Exercise prompt:
Return each line of the data below that contains the string "compound".
--------------------------------
{"compound": "La3RhTe2", "space_group": "I4/mmm", "method": "r2SCAN+rVV10", "width of hyperbolic range [eV]": 0.00, "mean interband ε2 from 800 to 2500 nm": 6.6}
{"compound": "La8P3Te4Se", "space_group": "R-3m", "method": "r2SCAN+rVV10", "width of hyperbolic range [eV]": 0.16, "mean interband ε2 from 800 to 2500 nm": 11}
{"compound": "ordered SrMg0.5Zn1.5", "space_group": "Imm2", "method": "r2SCAN", "width of hyperbolic range [eV]": 0.00, "mean interband ε2 from 800 to 2500 nm": 30}
{"compound": "Ba2RhPdIn4", "space_group": "Amm2", "method": "r2SCAN", "width of hyperbolic range [eV]": 0.00, "mean interband ε2 from 800 to 2500 nm": 31}
{"compound": "Sc4RhPd2Zn", "space_group": "R-3m", "method": "r2SCAN", "width of hyperbolic range [eV]": 0.00, "mean interband ε2 from 800 to 2500 nm": 28}
{"compound": "La2Ni3PtSn4", "space_group": "P-4m2", "method": "r2SCAN", "width of hyperbolic range [eV]": 0.00, "mean interband ε2 from 800 to 2500 nm": 26}
{"compound": "CaPd5Ga7", "space_group": "Imm2", "method": "r2SCAN", "width of hyperbolic range [eV]": 0.00, "mean interband ε2 from 800 to 2500 nm": 54}
{"compound": "TaMo5", "space_group": "Cmmm", "method": "r2SCAN", "width of hyperbolic range [eV]": 0.00, "mean interband ε2 from 800 to 2500 nm": 32}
Pt3S2Se2Te2 (P3m1) (-1.5% uniaxial strain along [11-20]) was studied in rev-vdW-DF2, where its theoretical band-gap energy equals 0.00 eV.
Within HISS, Sn2CuNi8In (P3m1, No. 156) (using the PdNi8CuSn2 cell parameters) is found to have a theoretical band-gap energy of 0.00 eV.
Within v2-sregTM, Ga2NiRu2 (I4mm, No. 107) is found to have a theoretical band-gap energy of 0.00 eV.
AuCoBa2N2 (Pmmm, No. 47) was studied in r2SCAN, where its theoretical band-gap energy equals 0.00 eV.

First-principles data

crystal	symmetry	system	functional	calculated smallest direct gap [eV]
Mo4S3Se5	P3m1	-1.6% biaxial strain in the (0001) plane	PBE0@PBE	2.608
WMoSe2Te2	P-6m2	-	DFT (LDA)	0.537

We ran PET-MAD-S 1.6+D3(BJ) (machine-learned potential) on a neutral missing Zn atom (V(Zn)) (site 1 of 2) in Zn2SiGeAs4 in #82 (40-atom cell, from the pure elements) and found that its formation energy E_f is 2.03 eV.
We ran rVV10 on a 2D sheet of orthorhombic GeSe (4 layers) (remark: doubtful: the k-points may have missed a band edge, or a crossing of bands) and found that its IP is 4.82 eV. Experiment gives GeSe (orthorhombic layered, Pnma) an ionisation energy of 5.48 eV (XPS).
When Ga2ScInO6 in #146 is calculated with PBE, the heat of formation is -2.14 eV/atom.
When the PtPdZn2(001) surface in #63 (6.1 Å film) is calculated with PBEsol (remark: doubtful), the mean density of states in a window of roughly ±0.2 eV centred on EF is 0.362 states/eV per atom.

DFT results

At the RPBE level, scheelite-type strontium molybdate(VI) (remark: the highest polar mode's) shows a Γ-point TO mode frequency of 775 cm⁻¹.

Experiment gives YbTe (Fm-3m) a zone-centre TO phonon of 98 cm⁻¹ (IR). According to r2SCAN0, YbTe in Fm-3m has a Γ-point TO mode frequency of 106 cm⁻¹.

According to HSEsol, cubic strontium titanium oxide (remark: the highest polar mode's) has a Γ-point TO mode frequency of 554 cm⁻¹.

According to BEEF-vdW, perovskite potassium magnesium trifluoride in Pm-3m (remark: the highest polar mode's) has a Γ-point TO mode frequency of 409 cm⁻¹.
Crystal	Space group	Case	Method	Result	expt.
rhombohedral BaTe	R3m, no. 160	-	DFT-HSE06	lattice parameter a 4.869 Å; c 25.57 Å; density 5.027 g/cm³; mean distance to the closest neighbouring atom 3.512 Å	BaTe (Fm-3m): density 5.13 g/cm³ (298 K)
cubic Ti<sub>3</sub>Ag	Pm-3n, no. 223	-	HISS	cell volume per atom 17 Å3/atom	Ti3Ag (P4/mmm): volume 17.31 Å³/atom (diffraction)
tetragonal Mg<sub>2</sub>Pd	I4/mcm, no. 140	-	BEEF-vdW	min. optical phonon freq. at Γ (imag. as negative) 93.06 cm⁻¹	-
CdI2-type SnSe<sub>2</sub>	-	shear strain of +3.38% between the [11-20] and [0001] directions	optB88-vdW	ΔE vs. the undeformed cell 0.841 meV atom⁻¹; shear stress component 0.300 GPa	-
tetragonal HfWSn	I4/mmm, no. 139	-	DFT-r2SCAN	heat of formation -0.1 eV/atom	-
Sr2AgGa	Fm-3m	-	MACE-MPA-0 (machine-learned potential)	heat of formation -0.3 eV/atom	-
Sc2In2AlN5	R-3m	-	optB88-vdW	m<sub>h</sub>* (harmonic average over directions) 0.645 m₀	-
monoclinic Mg<sub>2</sub>TeS	Cm, no. 8	-	HSE06+D3(BJ)	theoretical band-gap energy 2.6 eV	-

Calculated properties

PET-OMat-S (machine-learned potential) gives NaTl-type LiAl (under 5 GPa) a V/N of 14.6 Å³/atom.

r²SCAN gives Si1 Sn1 (space group Pm-3m) a V/N of 20.9 Å³/atom.

GGA-PBEsol gives Al2 N5 Sc2 Y1 (space group R3m) (R3m ordered phase, 20% dissimilar pairs) a V/N of 10.6 Å³/atom.

GGA-PBE predicts that Al1 Cu2 In1 O4 (space group P-3m1) (uniaxial strain ∥ [1-100]: +2.4%) has a V/N of 12.3 Å³/atom.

{"formula": "AlN(0001) slab with three F adatoms per four first-layer Al atoms", "case": "surface Al atom (bonded to 3 N and F; 1.8 Å below the adsorbate-free surface's top heavy atom) beside reacted AlMe2Cl (split into C2H6Al (on Al and F) and Cl (on Al)), θ = 1.00 nm⁻²", "xc": "r2SCAN ΔSCF on r2SCAN+rVV10 geometries", "remark": "its lab check passed, but had no case like this; the slab has an unscreened polarization field; other products may be lower", "final-state term of ΔE_B(Al 2p3/2) relative to the substrate peak [eV]": 0.28}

Q: What does HSE06 hybrid DFT give for Ta6AlGaP in P-6?
A: The electronic density of states near the Fermi level (within about 0.2 eV) is 0.348 states/eV per atom.

Task: estimate the r2SCAN meta-GGA result for hcp ruthenium (+1.12% shear deformation between [1-100] and [0001]).
Answer: electronic density of states near the Fermi level (within about 0.2 eV) 0.787 states/eV per atom, average Fermi velocity 6.671 10⁵ m/s, elastic strain energy 1.072 meV per atom and τ_shear 2.244 GPa

Task: estimate the SCAN+rVV10 result for monoclinic Sn2Pb2HgTe5 in #8.
Answer: electronic density of states near the Fermi level (within about 0.2 eV) 0.237 states/eV per atom

Task: estimate the HSE06 hybrid DFT result for orthorhombic Co5Pt4Ni in #47.
Answer: electronic density of states near the Fermi level (within about 0.2 eV) 0.476 states/eV per atom, spin polarisation near the Fermi level -49.44 % and maximum atom-resolved spin moment 2.344 Bohr magnetons

Task: estimate the GGA-PBEsol result for trigonal Ti5Mo in #164 (lattice fixed to that of V5Mo).
Answer: electronic density of states near the Fermi level (within about 0.2 eV) 1.494 states/eV per atom, isotropic shear modulus μ (Hill approximation) 20.92 GPa, Young's modulus (Voigt–Reuss–Hill average) 61.00 GPa, C11 268.1 GPa, C12 238.6 GPa and C13 218.8 GPa

Task: estimate the DFT-LDA result for Nb2Cu in P63/mmc (at 20 GPa).
Answer: electronic density of states near the Fermi level (within about 0.2 eV) 0.806 states/eV per atom

Task: estimate the r2SCAN meta-GGA result for Fe4IrRhSi2 in P-4m2.
Answer: electronic density of states near the Fermi level (within about 0.2 eV) 0.379 states/eV per atom, spin polarisation near the Fermi level 14.88 % and maximum atom-resolved spin moment 3.034 Bohr magnetons

Q: What does HSE06 hybrid DFT give for CoGe2 in C2/m (+3% biaxial strain in the (001) plane, other dimensions held)?
A: The electronic density of states near the Fermi level (within about 0.2 eV) is 0.382 states/eV per atom.

Task: estimate the r2SCAN+D3(BJ) result for rhombohedral TaVS2Se2 in #160.
Answer: electronic density of states near the Fermi level (within about 0.2 eV) 0.445 states/eV per atom, spin polarisation near the Fermi level 13.20 % and maximum atom-resolved spin moment 1.099 Bohr magnetons

Q: What does r2SCAN+SOC give for rhombohedral silicon in #166?
A: The electronic density of states near the Fermi level (within about 0.2 eV) is 0.385 states/eV per atom.

Q: What does HSE06 hybrid DFT give for tetragonal Al4GaN4As in #119 (+3% [001] uniaxial strain)?
A: The electronic density of states near the Fermi level (within about 0.2 eV) is 0.086 states/eV per atom.

Task: estimate the TASK result for monoclinic Ti2Ta2Nb2C3 in #12 (+1.5% [100] uniaxial strain).
Answer: electronic density of states near the Fermi level (within about 0.2 eV) 0.496 states/eV per atom

Task: estimate the mBEEF result for tetragonal Sc5Co4Si in #123.
Answer: electronic density of states near the Fermi level (within about 0.2 eV) 0.324 states/eV per atom and maximum atom-resolved spin moment 1.221 Bohr magnetons

Task: estimate the optB88-vdW result for WHfS2Se2 in P3m1.
Answer: electronic density of states near the Fermi level (within about 0.2 eV) 0.282 states/eV per atom

Q: What does r2SCAN meta-GGA give for tetragonal Ti3FeRh2 in #123?
A: The electronic density of states near the Fermi level (within about 0.2 eV) is 0.815 states/eV per atom.

Q: What does DFT-LDA give for WMoRuCu in Pmm2 (at 2.5 GPa)?
A: The electronic density of states near the Fermi level (within about 0.2 eV) is 0.745 states/eV per atom and the average Fermi velocity is 3.976 10⁵ m/s.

GaZn$_4$Au$_3$La$_2$ (P-4m2), In-on-Zn substitution (InZn) (site 1 of 3), 1 in 16 by HSE06 → density of states within about 0.4 eV of the Fermi energy 0.507 states/eV per atom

Calculated properties

compound, space group, functional, min. optical phonon freq. at Γ (imag. as negative) [1/cm], ε∞ (isotropic average), long-wavelength index of refraction (isotropic average), optical birefringence (extraordinary minus ordinary)
YBiF₆, "Fm-3m, cubic", r2SCAN, 12.56, 2.131, 1.460, 0.000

First-principles data

Calculations on GaCoSc (Pnma) with r2SCAN yield a transport spin polarization for the optimal current direction of 16 %, a max. AM spin splitting of 0.31 eV, a mean altermagnetic band splitting of 0.044 eV and an energy by which the lowest altermagnetic ordering is favored over its best non-AM competitor of 53.8 meV per magnetic atom.
Calculations on NaPF₆ (P2₁/c) with r2SCAN yield a mean atomic volume of 13.1 Å^3/atom. In experiments on NaPF6 (Fm-3m), the volume is 13.79 Å³/atom (diffraction).
With r2SCAN, we obtain for BiPbCsF₆ (Ima2) a mean atomic volume of 24.1 Å^3/atom.
With r2SCAN, we obtain for LiCo(CN2)2 (Pnnm) a mean atomic volume of 9.3 Å^3/atom.
Calculations on Be₄TeSe₃ (I-42m) with HSEsol yield a heat of formation of -0.82 eV/atom.
Calculations on BaAuBO3 (C2/m) with r2SCAN yield a density of 6.00 g/cc and a cohesive energy per atom of 5.53 eV/atom.
Calculations on Co(OH)2 (P-3m1) with r2SCAN yield a computed band gap of 1.42 eV.
Calculations on Ti7Ta2C6 (R-3) with r2SCAN yield a computed band gap of 0.00 eV.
--------------------------------
Solution:
{"compound": "La3RhTe2", "space_group": "I4/mmm", "method": "r2SCAN+rVV10", "width of hyperbolic range [eV]": 0.00, "mean interband ε2 from 800 to 2500 nm": 6.6}
{"compound": "La8P3Te4Se", "space_group": "R-3m", "method": "r2SCAN+rVV10", "width of hyperbolic range [eV]": 0.16, "mean interband ε2 from 800 to 2500 nm": 11}
{"compound": "ordered SrMg0.5Zn1.5", "space_group": "Imm2", "method": "r2SCAN", "width of hyperbolic range [eV]": 0.00, "mean interband ε2 from 800 to 2500 nm": 30}
{"compound": "Ba2RhPdIn4", "space_group": "Amm2", "method": "r2SCAN", "width of hyperbolic range [eV]": 0.00, "mean interband ε2 from 800 to 2500 nm": 31}
{"compound": "Sc4RhPd2Zn", "space_group": "R-3m", "method": "r2SCAN", "width of hyperbolic range [eV]": 0.00, "mean interband ε2 from 800 to 2500 nm": 28}
{"compound": "La2Ni3PtSn4", "space_group": "P-4m2", "method": "r2SCAN", "width of hyperbolic range [eV]": 0.00, "mean interband ε2 from 800 to 2500 nm": 26}
{"compound": "CaPd5Ga7", "space_group": "Imm2", "method": "r2SCAN", "width of hyperbolic range [eV]": 0.00, "mean interband ε2 from 800 to 2500 nm": 54}
{"compound": "TaMo5", "space_group": "Cmmm", "method": "r2SCAN", "width of hyperbolic range [eV]": 0.00, "mean interband ε2 from 800 to 2500 nm": 32}
compound, space group, functional, min. optical phonon freq. at Γ (imag. as negative) [1/cm], ε∞ (isotropic average), long-wavelength index of refraction (isotropic average), optical birefringence (extraordinary minus ordinary)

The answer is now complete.